Your answer should be the lines of the data below that contain "ordered".
*** Given records ***
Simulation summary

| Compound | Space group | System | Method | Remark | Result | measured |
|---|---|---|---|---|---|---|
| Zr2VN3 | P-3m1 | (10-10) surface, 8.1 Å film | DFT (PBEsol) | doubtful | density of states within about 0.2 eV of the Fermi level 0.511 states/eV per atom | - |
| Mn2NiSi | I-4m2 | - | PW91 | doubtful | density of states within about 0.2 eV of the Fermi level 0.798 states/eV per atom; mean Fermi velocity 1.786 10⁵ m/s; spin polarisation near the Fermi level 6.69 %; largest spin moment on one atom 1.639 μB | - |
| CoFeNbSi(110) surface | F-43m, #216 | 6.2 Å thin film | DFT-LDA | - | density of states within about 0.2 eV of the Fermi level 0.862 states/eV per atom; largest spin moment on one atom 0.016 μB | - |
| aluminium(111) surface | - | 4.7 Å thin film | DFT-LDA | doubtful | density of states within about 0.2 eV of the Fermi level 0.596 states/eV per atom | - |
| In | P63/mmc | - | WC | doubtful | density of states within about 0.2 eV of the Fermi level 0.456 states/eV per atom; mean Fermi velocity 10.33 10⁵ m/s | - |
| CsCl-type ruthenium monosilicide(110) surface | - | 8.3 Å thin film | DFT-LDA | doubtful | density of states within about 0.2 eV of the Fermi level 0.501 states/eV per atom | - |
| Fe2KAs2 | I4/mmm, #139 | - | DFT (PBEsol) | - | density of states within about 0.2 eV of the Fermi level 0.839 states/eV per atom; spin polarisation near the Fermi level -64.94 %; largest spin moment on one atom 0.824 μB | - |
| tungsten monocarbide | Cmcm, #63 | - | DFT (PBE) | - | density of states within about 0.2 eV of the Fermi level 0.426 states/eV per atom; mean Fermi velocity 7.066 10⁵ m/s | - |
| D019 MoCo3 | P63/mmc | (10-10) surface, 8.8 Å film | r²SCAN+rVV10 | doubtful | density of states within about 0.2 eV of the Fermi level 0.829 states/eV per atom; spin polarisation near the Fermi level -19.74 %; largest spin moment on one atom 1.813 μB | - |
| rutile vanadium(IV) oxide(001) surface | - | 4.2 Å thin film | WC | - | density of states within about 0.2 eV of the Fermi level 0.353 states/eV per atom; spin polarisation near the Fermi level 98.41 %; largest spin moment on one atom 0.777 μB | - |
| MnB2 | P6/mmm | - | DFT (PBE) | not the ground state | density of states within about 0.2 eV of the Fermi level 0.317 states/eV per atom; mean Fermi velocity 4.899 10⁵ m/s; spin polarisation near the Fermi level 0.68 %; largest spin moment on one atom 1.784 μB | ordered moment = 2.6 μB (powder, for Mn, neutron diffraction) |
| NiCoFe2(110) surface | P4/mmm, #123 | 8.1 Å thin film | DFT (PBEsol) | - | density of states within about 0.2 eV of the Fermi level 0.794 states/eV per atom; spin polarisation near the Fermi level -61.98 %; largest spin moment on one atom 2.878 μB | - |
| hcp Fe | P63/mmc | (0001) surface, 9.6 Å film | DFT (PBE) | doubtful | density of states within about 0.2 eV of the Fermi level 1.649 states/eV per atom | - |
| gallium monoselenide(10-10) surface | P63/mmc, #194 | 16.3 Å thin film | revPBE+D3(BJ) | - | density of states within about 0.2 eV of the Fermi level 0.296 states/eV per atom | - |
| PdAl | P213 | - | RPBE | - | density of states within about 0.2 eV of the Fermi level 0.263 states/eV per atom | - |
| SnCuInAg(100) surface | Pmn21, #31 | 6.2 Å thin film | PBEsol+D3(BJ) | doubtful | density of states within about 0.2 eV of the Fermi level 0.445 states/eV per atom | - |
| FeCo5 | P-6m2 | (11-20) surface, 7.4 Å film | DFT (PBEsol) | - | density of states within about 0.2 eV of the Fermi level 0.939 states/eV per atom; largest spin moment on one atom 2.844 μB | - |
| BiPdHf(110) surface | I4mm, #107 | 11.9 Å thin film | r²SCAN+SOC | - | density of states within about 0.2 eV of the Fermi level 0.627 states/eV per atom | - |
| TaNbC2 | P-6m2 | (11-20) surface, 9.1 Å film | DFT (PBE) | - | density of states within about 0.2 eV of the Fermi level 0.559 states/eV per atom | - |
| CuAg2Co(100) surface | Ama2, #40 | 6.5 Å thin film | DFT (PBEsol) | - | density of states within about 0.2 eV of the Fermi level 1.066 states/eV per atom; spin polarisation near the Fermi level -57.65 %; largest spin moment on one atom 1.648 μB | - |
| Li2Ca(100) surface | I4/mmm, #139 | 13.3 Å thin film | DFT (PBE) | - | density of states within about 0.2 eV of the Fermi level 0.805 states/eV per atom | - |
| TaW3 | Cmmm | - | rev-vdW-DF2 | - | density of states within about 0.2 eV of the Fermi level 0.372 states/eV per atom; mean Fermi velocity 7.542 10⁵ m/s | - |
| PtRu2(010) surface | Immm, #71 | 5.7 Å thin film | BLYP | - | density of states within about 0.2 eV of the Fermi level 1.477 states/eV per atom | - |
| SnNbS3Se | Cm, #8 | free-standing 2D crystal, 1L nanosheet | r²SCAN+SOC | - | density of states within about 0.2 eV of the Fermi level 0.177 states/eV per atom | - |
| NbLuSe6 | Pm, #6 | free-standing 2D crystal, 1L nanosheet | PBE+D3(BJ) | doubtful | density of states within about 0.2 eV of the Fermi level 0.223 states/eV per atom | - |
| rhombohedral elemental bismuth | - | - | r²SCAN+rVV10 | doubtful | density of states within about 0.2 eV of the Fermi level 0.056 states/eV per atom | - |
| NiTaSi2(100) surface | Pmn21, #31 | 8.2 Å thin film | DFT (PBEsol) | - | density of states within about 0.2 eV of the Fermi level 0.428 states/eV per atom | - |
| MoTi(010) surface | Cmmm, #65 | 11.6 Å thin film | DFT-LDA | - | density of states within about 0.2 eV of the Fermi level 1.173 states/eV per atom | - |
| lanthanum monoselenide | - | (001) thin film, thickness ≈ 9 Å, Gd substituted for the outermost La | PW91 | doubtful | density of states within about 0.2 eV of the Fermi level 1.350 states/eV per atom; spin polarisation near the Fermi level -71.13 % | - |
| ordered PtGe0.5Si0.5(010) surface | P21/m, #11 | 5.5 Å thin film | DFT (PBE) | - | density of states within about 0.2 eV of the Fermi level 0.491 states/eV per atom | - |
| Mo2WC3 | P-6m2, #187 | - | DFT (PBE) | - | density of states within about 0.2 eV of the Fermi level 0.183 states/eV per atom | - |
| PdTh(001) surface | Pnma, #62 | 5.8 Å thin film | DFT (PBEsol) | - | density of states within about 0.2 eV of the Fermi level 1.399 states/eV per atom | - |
*** End of Given records ***
- Solution to the exercise -
| MnB2 | P6/mmm | - | DFT (PBE) | not the ground state | density of states within about 0.2 eV of the Fermi level 0.317 states/eV per atom; mean Fermi velocity 4.899 10⁵ m/s; spin polarisation near the Fermi level 0.68 %; largest spin moment on one atom 1.784 μB | ordered moment = 2.6 μB (powder, for Mn, neutron diffraction) |
| ordered PtGe0.5Si0.5(010) surface | P21/m, #11 | 5.5 Å thin film | DFT (PBE) | - | density of states within about 0.2 eV of the Fermi level 0.491 states/eV per atom | - |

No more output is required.